Many children have difficulty taking ownership of their mistakes. Children commonly deny wrongdoing or blame a sibling, which I refer to as The Blame Game.
“I didn’t do it,” “It’s his fault, he made me do it,” or “It wasn’t my fault, he pushed me first” are fairly typical responses from young children. Sometimes a little fib requires an explanation, and then a child finds himself in the position of weaving a story around what becomes a grand lie.
At that point it may become too difficult for children to admit their mistakes and tell the truth because they are afraid of the repercussions from their lies. Children can become comfortable with blaming or lying, because it’s easier than getting into trouble, or sometimes because a lie sounds better than the truth.

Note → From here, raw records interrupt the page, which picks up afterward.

Calculated properties

Crystal  Space group  Theory  Unit-cell parameter a [Å]  c [Å]
SnHgSe<sub>2</sub>  R3m, No. 160  r²SCAN+D3(BJ)  4.172  23.97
DFT results

TiFe<sub>2</sub>Pb (Fm-3m, No. 225) by DFT-LDA (remark: without LO-TO splitting) → highest-frequency Γ mode without LO–TO splitting 255 1/cm
BaZnGa<sub>3</sub> (I4mm, No. 107) by PET-OMat-S (machine-learned potential) (remark: without LO-TO splitting) → highest-frequency Γ mode without LO–TO splitting 159 1/cm
CaCu<sub>2</sub>SiS<sub>2</sub>Se<sub>2</sub> (Fmm2, No. 42) by r²SCAN (remark: without LO-TO splitting) → highest-frequency Γ mode without LO–TO splitting 502 1/cm
Ag2CdPbS2Se2 (Fmm2), +1.2% shear strain between [100] and [010] by r²SCAN (remark: without LO-TO splitting) → highest-frequency Γ mode without LO–TO splitting 267 1/cm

Feeling safe enough to tell the truth is a wonderful feeling. We can make it easier for our children to do that by teaching them that if they make a mistake, they can always “come back,” admit the mistake, tell the real story, and we won’t be angry with them. In fact, we will be pleased that they did “come back” to be honest. Allowing a child to come back without fear of punishment provides a feeling of safety and comfort, which helps them to be more successful in telling the truth.
Parents often ask how to get their preschoolers to tell the truth. There are so many wonderful books that can be followed up with light conversations about the importance of trust and the truth. Recognizing or rewarding a child with verbal praise each time they are accurate or truthful will reinforce the behavior that we want: the truth.
I’ve been working with a family who has a 9-year-old who lies about many things throughout each day, many of which are insignificant pieces of information. Her parents are very concerned that she has become a habitual liar, and they feel the need to question everything. She isn’t trusted and her word holds no value. Nothing they’ve tried has made a difference.
I suggested that they try to break the cycle and teach her how good it feels to tell the truth, by teaching her the “come back.” Using the term the “come back” makes it less threatening for a child to implement the actual tool: the opportunity to return without fear.